Majid Biglari (b. 1986, Tehran, Iran) has received his BFA in Sculpture from the Tehran University of Art. Biglari’s works often puts the viewer in a contradictory situation: on the one hand, there are notions emptied of their content and aesthetic, with no easy way to guess their probable context. On the other hand, the brutal truth presented in the pieces overwhelms the viewer’s imagination, for he prefers that the audience connect the dots and make sense of the whole show. He avoids giving specific and clear information to the audience, for he believes by doing so the overall vision of the works will be disrupted. What he refers to as fragments, are the pieces that have fallen apart. To connect the pieces, the viewer has to deal with evidences that are either deliberately removed or meticulously damaged. The material that Biglari employs to make his installations usually consist of wood, paint, paraffin wax, glue, steel, and paper. He has exhibited his works in seven solo shows and more than 30 group shows in Iran and abroad. Biglari lives and works in Tehran.

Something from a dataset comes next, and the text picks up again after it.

ML estimates for materials that may not exist

With an ML model of a dielectric-dependent hybrid+SOC, we obtain for KTa0.5Nb0.5O3/PbTiO3 on SrHf0.25Ti0.75O3(001) (remark: this method failed a lab check) a VBO (KTa₀.₅Nb₀.₅O₃ − PbTiO₃) of -1.15 eV. With an ML model of a dielectric-dependent hybrid+SOC, we obtain for SrSnO3/PbHf0.25Ti0.75O3 on CaTiO3(001) (remark: this method failed a lab check) a VBO (SrSnO₃ − PbHf₀.₂₅Ti₀.₇₅O₃) of -1.98 eV. With an ML model of a dielectric-dependent hybrid+SOC, we obtain for the interface of potassium niobate with KNb₀.₇₅Ta₀.₂₅O₃ grown on Ba₀.₅Sr₀.₅Hf₀.₂₅Sn₀.₇₅O₃(001) (remark: this method failed a lab check) a VBO (KNbO₃ − KTa₀.₂₅Nb₀.₇₅O₃) of 0.06 eV. With an ML model of a dielectric-dependent hybrid+SOC, we obtain for the interface of Bi₀.₅Y₀.₅ScO₃ with silver niobate grown on BaSn₀.₂₅Ti₀.₇₅O₃(001) (remark: this method failed a lab check) a VBO (Y₀.₅Bi₀.₅ScO₃ − AgNbO₃) of 0.05 eV. Calculations on the interface of strontium zirconate with Pb₀.₅Ba₀.₅ZrO₃ grown on Sr₀.₅Pb₀.₅HfO₃(001) with an ML model of a dielectric-dependent hybrid+SOC (remark: this method failed a lab check) yield a VBO (SrZrO₃ − Ba₀.₅Pb₀.₅ZrO₃) of -1.03 eV. With an ML model of a dielectric-dependent hybrid+SOC, we obtain for the interface of calcium zirconate with potassium niobate grown on KTaO₃(001) (remark: this method failed a lab check) a VBO (CaZrO₃ − KNbO₃) of -0.48 eV. With an ML model of a dielectric-dependent hybrid+SOC, we obtain for the interface of BaTi₀.₂₅Zr₀.₇₅O₃ with Pb₀.₅Sr₀.₅SnO₃ grown on PbZr₀.₅Hf₀.₅O₃(001) (remark: this method failed a lab check) a VBO (BaZr₀.₇₅Ti₀.₂₅O₃ − Sr₀.₅Pb₀.₅SnO₃) of -0.46 eV. With an ML model of a dielectric-dependent hybrid+SOC, we obtain for the interface of β-Al₀.₂₅In₀.₅Ga₁.₂₅O₃ with β-Ga₁.₇₅Al₀.₂₅O₃ grown on β-Al₀.₂₅In₀.₂₅Ga₁.₅O₃(001) (remark: this method failed a lab check) a VBO (β-Al₀.₂₅In₀.₅Ga₁.₂₅O₃ − β-Al₀.₂₅Ga₁.₇₅O₃) of 0.12 eV. With an ML model of a dielectric-dependent hybrid+SOC, we obtain for the interface of SrGe₀.₇₅Zr₀.₂₅O₃ with K₀.₅Ag₀.₅Ta₀.₂₅Sb₀.₇₅O₃ grown on KTaO₃(001) (remark: this method failed a lab check) a VBO (SrZr₀.₂₅Ge₀.₇₅O₃ − K₀.₅Ag₀.₅Ta₀.₂₅Sb₀.₇₅O₃) of 0.00 eV. Calculations on LaSc0.5In0.5O3/Ba0.5Pb0.5ZrO3 on Ba0.5Pb0.5Sn0.5Ti0.5O3(001) with an ML model of a dielectric-dependent hybrid+SOC (remark: this method failed a lab check) yield a VBO (LaSc₀.₅In₀.₅O₃ − Ba₀.₅Pb₀.₅ZrO₃) of -0.57 eV. With an ML model of a dielectric-dependent hybrid+SOC, we obtain for the interface of Ba₀.₅Sr₀.₅Sn₀.₂₅Ge₀.₇₅O₃ with lead hafnate grown on La₀.₅Y₀.₅ScO₃(001) (remark: this method failed a lab check) a VBO (Ba₀.₅Sr₀.₅Sn₀.₂₅Ge₀.₇₅O₃ − PbHfO₃) of -0.79 eV. Calculations on β-AlIn0.25Ga0.75O3/β-Ga2O3 on β-Al1.5In0.5O3(001) with an ML model of a dielectric-dependent hybrid+SOC (remark: this method failed a lab check) yield a VBO (β-AlIn₀.₂₅Ga₀.₇₅O₃ − β-Ga₂O₃) of -0.14 eV. Calculations on the interface of BaTi₀.₅Hf₀.₅O₃ with Ba₀.₅Sr₀.₅Zr₀.₅Sn₀.₅O₃ grown on LaInO₃(001) with an ML model of a dielectric-dependent hybrid+SOC (remark: this method failed a lab check) yield a VBO (BaHf₀.₅Ti₀.₅O₃ − Ba₀.₅Sr₀.₅Zr₀.₅Sn₀.₅O₃) of 0.53 eV. Calculations on the interface of potassium tantalate with Ag₀.₅K₀.₅NbO₃ grown on SrTiO₃(001) with an ML model of a dielectric-dependent hybrid+SOC (remark: this method failed a lab check) yield a VBO (KTaO₃ − K₀.₅Ag₀.₅NbO₃) of -0.72 eV. With an ML model of a dielectric-dependent hybrid+SOC, we obtain for the interface of BaTi₀.₇₅Sn₀.₂₅O₃ with calcium stannate grown on KNb₀.₇₅Sb₀.₂₅O₃(001) (remark: this method failed a lab check) a VBO (BaSn₀.₂₅Ti₀.₇₅O₃ − CaSnO₃) of 0.73 eV. Calculations on the interface of Pb₀.₅Sr₀.₅HfO₃ with bismuth indate grown on SrHfO₃(001) with an ML model of a dielectric-dependent hybrid+SOC (remark: this method failed a lab check) yield a VBO (Sr₀.₅Pb₀.₅HfO₃ − BiInO₃) of -0.02 eV.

“The Experience of Dishevelment”
The experience of dishevelment is all about distance: the distance between truth and reality; between lies and facts; between inscriptions and images; between news and incidents; between the orderliness of production and the disarray after consumption; about the distance between man and man; about a kind of complication; the habit resulting from repetition; about an abstract form of life; about numbers.